### [Directions]
The whole listing is to be printed again exactly.

### [Given data]
*** Block opens ***

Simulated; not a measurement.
{"formula": "ZnPtO3", "space_group": "R-3", "property": "elastic stiffness", "method": {"name": "r²SCAN, from the stresses under strains of about 1% with the atoms relaxed, at 0 K", "program": "dft", "known_error": "In our tests of r²SCAN on semiconductors and insulators without moments, the bulk modulus was typically 6% from the measured one (167 crystals), and the shear modulus 4%, mostly too high (57)."}, "notes": ["The constants are the independent ones, in Voigt's notation, with x along a and y in the plane of a and b.", "The first three moduli are a polycrystal's, as Hill's means of Reuss's and Voigt's bounds, and they give the sound speeds and the Debye temperature. The hydrostatic bulk modulus is a single crystal's, in the limit of zero pressure. The minimum conductivity is Cahill's estimate of what vibrations alone would carry in the same solid fully disordered, at high temperature, and isn't the crystal's.", "An elastically stable crystal can still have unstable vibrations.", "The values leave out spin–orbit coupling.", "The remaining notes are on the crystal's structure and ground state.", "The gap of an oxide of Zn, Cd, In or tetravalent Sn in r²SCAN is often half the real one."], "caution": "Some of these results are doubtful; see the notes after them.", "structure": {"cell": {"a": 5.228, "c": 13.752}, "sites": [["Zn", "6c", 0, 0, 0.1297], ["Pt", "6c", 0, 0, 0.3409], ["O", "18f", 0.0128, 0.3125, 0.2524]], "relaxed_in": "r²SCAN", "starting_structure": "a calculated one from the Alexandria database"}, "values": {"bulk_modulus_GPa": 182, "shear_modulus_GPa": 41.4, "young_modulus_GPa": 116, "poisson_ratio": 0.39, "elastically_stable": true, "elastic_constants_GPa": {"C11": 317, "C12": 157, "C13": 137, "C33": 200, "C44": 29.9, "C14": 13.3, "C15": -28.6}, "density_g_per_cm3": 9.44, "hydrostatic_bulk_modulus_GPa": 176, "bulk_modulus_bounds_GPa": [176, 189], "shear_modulus_bounds_GPa": [28.2, 54.6], "universal_anisotropy_index": 4.8, "bulk_over_shear_modulus": 4.4, "young_moduli_along_x_y_z_GPa": [140, 140, 121], "linear_compressibilities_along_x_y_z_per_TPa": [1.1, 1.1, 3.48], "longitudinal_sound_speed_km_per_s": 5.02, "transverse_sound_speed_km_per_s": 2.09, "mean_sound_speed_km_per_s": 2.37, "debye_temperature_K": 319, "minimum_lattice_thermal_conductivity_W_per_m_K": 1.0}, "ground_state": {"method": "r²SCAN", "program": "dft", "energy_above_hull_meV_per_atom": 40, "magnetic_order": "none"}, "notes_on_the_results": {"notes": ["The crystal is so anisotropic that its polycrystal's shear modulus, and what follows from that, is only a rough guide."]}, "run_times": {"this_property": ["r²SCAN relaxation in a fixed cell for the elastic constants, 5 runs (10 atoms, 6×6×6 k-mesh): from 6 s (2 steps) to 15 s (5 steps) on 16 vCPUs (AMD EPYC), summing to 58 s."]}}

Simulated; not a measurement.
{"formula": "Ag2Te2Se5", "space_group": "Ima2", "property": "Bader charges", "method": {"name": "r²SCAN+rVV10, with Bader's analysis of the density", "program": "our DFT code", "known_error": "In our tests on over 100 crystals, our DFT code's and VASP's mean charges of an element differed by 0.01 e in the median, and by about 0.3 e at most, in perchlorates, where our DFT code's match a calculation with all the electrons."}, "notes": ["Sites are numbered by element in the order of the structure's list, and are given only where an element's atoms differ by 0.05 e or more.", "A Bader charge is not an oxidation state: in a salt it's usually smaller, and in an alloy it also counts how the atoms share the space.", "Our own script averages the atoms' charges, and gives any maximum of the density on a bond between two like atoms of a non-metal or metalloid to those atoms.", "The values leave out spin–orbit coupling.", "The remaining notes are on the crystal's structure and ground state.", "r²SCAN+rVV10 puts Cu's and Ag's filled d levels too high, so such a compound's gap is typically 0.6 to 1.1 eV too narrow, and can close."], "caution": "The crystal's structure or ground state is in some doubt; see the notes after the results.", "structure": {"cell": {"a": 17.647, "b": 6.85, "c": 8.263}, "sites": [["Ag", "8c", 0.1303, 0.06, 0], ["Te", "4a", 0, 0, 0.4825], ["Te", "4b", 0.25, 0.5558, 0.9638], ["Se", "4b", 0.25, 0.2407, 0.116], ["Se", "8c", 0.0566, 0.2346, 0.2885], ["Se", "8c", 0.138, 0.7096, 0.1126]], "relaxed_in": "r²SCAN+rVV10", "starting_structure": "a calculated one from the Alexandria database"}, "values": {"mean_charges_e": {"Ag": 0.34, "Te": 0.8, "Se": -0.45}, "charges_of_unlike_sites_e": {"Se1": -0.45, "Se2": -0.49, "Se3": -0.42}, "mean_basin_volumes_Å3": {"Ag": 23.2, "Te": 26.7, "Se": 29.9}}, "ground_state": {"method": "r²SCAN+rVV10", "program": "our DFT code", "energy_above_hull_meV_per_atom": 75, "magnetic_order": "none"}, "notes_on_the_results": {"notes": ["The remaining notes are on the crystal's structure and ground state.", "The ground state's band edges weren't searched for again with spin–orbit coupling, so its gap with that may be too wide."]}, "run_times": {"this_property": ["Our DFT code, r²SCAN+rVV10 single point with Bader charges (18 atoms, 96 k-points): 1.8 min on 16 vCPUs (Intel Xeon)."]}}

*** Block closes ***

### [Answer to this task]
Simulated; not a measurement.
{"formula": "ZnPtO3", "space_group": "R-3", "property": "elastic stiffness", "method": {"name": "r²SCAN, from the stresses under strains of about 1% with the atoms relaxed, at 0 K", "program": "dft", "known_error": "In our tests of r²SCAN on semiconductors and insulators without moments, the bulk modulus was typically 6% from the measured one (167 crystals), and the shear modulus 4%, mostly too high (57)."}, "notes": ["The constants are the independent ones, in Voigt's notation, with x along a and y in the plane of a and b.", "The first three moduli are a polycrystal's, as Hill's means of Reuss's and Voigt's bounds, and they give the sound speeds and the Debye temperature. The hydrostatic bulk modulus is a single crystal's, in the limit of zero pressure. The minimum conductivity is Cahill's estimate of what vibrations alone would carry in the same solid fully disordered, at high temperature, and isn't the crystal's.", "An elastically stable crystal can still have unstable vibrations.", "The values leave out spin–orbit coupling.", "The remaining notes are on the crystal's structure and ground state.", "The gap of an oxide of Zn, Cd, In or tetravalent Sn in r²SCAN is often half the real one."], "caution": "Some of these results are doubtful; see the notes after them.", "structure": {"cell": {"a": 5.228, "c": 13.752}, "sites": [["Zn", "6c", 0, 0, 0.1297], ["Pt", "6c", 0, 0, 0.3409], ["O", "18f", 0.0128, 0.3125, 0.2524]], "relaxed_in": "r²SCAN", "starting_structure": "a calculated one from the Alexandria database"}, "values": {"bulk_modulus_GPa": 182, "shear_modulus_GPa": 41.4, "young_modulus_GPa": 116, "poisson_ratio": 0.39, "elastically_stable": true, "elastic_constants_GPa": {"C11": 317, "C12": 157, "C13": 137, "C33": 200, "C44": 29.9, "C14": 13.3, "C15": -28.6}, "density_g_per_cm3": 9.44, "hydrostatic_bulk_modulus_GPa": 176, "bulk_modulus_bounds_GPa": [176, 189], "shear_modulus_bounds_GPa": [28.2, 54.6], "universal_anisotropy_index": 4.8, "bulk_over_shear_modulus": 4.4, "young_moduli_along_x_y_z_GPa": [140, 140, 121], "linear_compressibilities_along_x_y_z_per_TPa": [1.1, 1.1, 3.48], "longitudinal_sound_speed_km_per_s": 5.02, "transverse_sound_speed_km_per_s": 2.09, "mean_sound_speed_km_per_s": 2.37, "debye_temperature_K": 319, "minimum_lattice_thermal_conductivity_W_per_m_K": 1.0}, "ground_state": {"method": "r²SCAN", "program": "dft", "energy_above_hull_meV_per_atom": 40, "magnetic_order": "none"}, "notes_on_the_results": {"notes": ["The crystal is so anisotropic that its polycrystal's shear modulus, and what follows from that, is only a rough guide."]}, "run_times": {"this_property": ["r²SCAN relaxation in a fixed cell for the elastic constants, 5 runs (10 atoms, 6×6×6 k-mesh): from 6 s (2 steps) to 15 s (5 steps) on 16 vCPUs (AMD EPYC), summing to 58 s."]}}

Simulated; not a measurement.
{"formula": "Ag2Te2Se5", "space_group": "Ima2", "property": "Bader charges", "method": {"name": "r²SCAN+rVV10, with Bader's analysis of the density", "program": "our DFT code", "known_error": "In our tests on over 100 crystals, our DFT code's and VASP's mean charges of an element differed by 0.01 e in the median, and by about 0.3 e at most, in perchlorates, where our DFT code's match a calculation with all the electrons."}, "notes": ["Sites are numbered by element in the order of the structure's list, and are given only where an element's atoms differ by 0.05 e or more.", "A Bader charge is not an oxidation state: in a salt it's usually smaller, and in an alloy it also counts how the atoms share the space.", "Our own script averages the atoms' charges, and gives any maximum of the density on a bond between two like atoms of a non-metal or metalloid to those atoms.", "The values leave out spin–orbit coupling.", "The remaining notes are on the crystal's structure and ground state.", "r²SCAN+rVV10 puts Cu's and Ag's filled d levels too high, so such a compound's gap is typically 0.6 to 1.1 eV too narrow, and can close."], "caution": "The crystal's structure or ground state is in some doubt; see the notes after the results.", "structure": {"cell": {"a": 17.647, "b": 6.85, "c": 8.263}, "sites": [["Ag", "8c", 0.1303, 0.06, 0], ["Te", "4a", 0, 0, 0.4825], ["Te", "4b", 0.25, 0.5558, 0.9638], ["Se", "4b", 0.25, 0.2407, 0.116], ["Se", "8c", 0.0566, 0.2346, 0.2885], ["Se", "8c", 0.138, 0.7096, 0.1126]], "relaxed_in": "r²SCAN+rVV10", "starting_structure": "a calculated one from the Alexandria database"}, "values": {"mean_charges_e": {"Ag": 0.34, "Te": 0.8, "Se": -0.45}, "charges_of_unlike_sites_e": {"Se1": -0.45, "Se2": -0.49, "Se3": -0.42}, "mean_basin_volumes_Å3": {"Ag": 23.2, "Te": 26.7, "Se": 29.9}}, "ground_state": {"method": "r²SCAN+rVV10", "program": "our DFT code", "energy_above_hull_meV_per_atom": 75, "magnetic_order": "none"}, "notes_on_the_results": {"notes": ["The remaining notes are on the crystal's structure and ground state.", "The ground state's band edges weren't searched for again with spin–orbit coupling, so its gap with that may be too wide."]}, "run_times": {"this_property": ["Our DFT code, r²SCAN+rVV10 single point with Bader charges (18 atoms, 96 k-points): 1.8 min on 16 vCPUs (Intel Xeon)."]}}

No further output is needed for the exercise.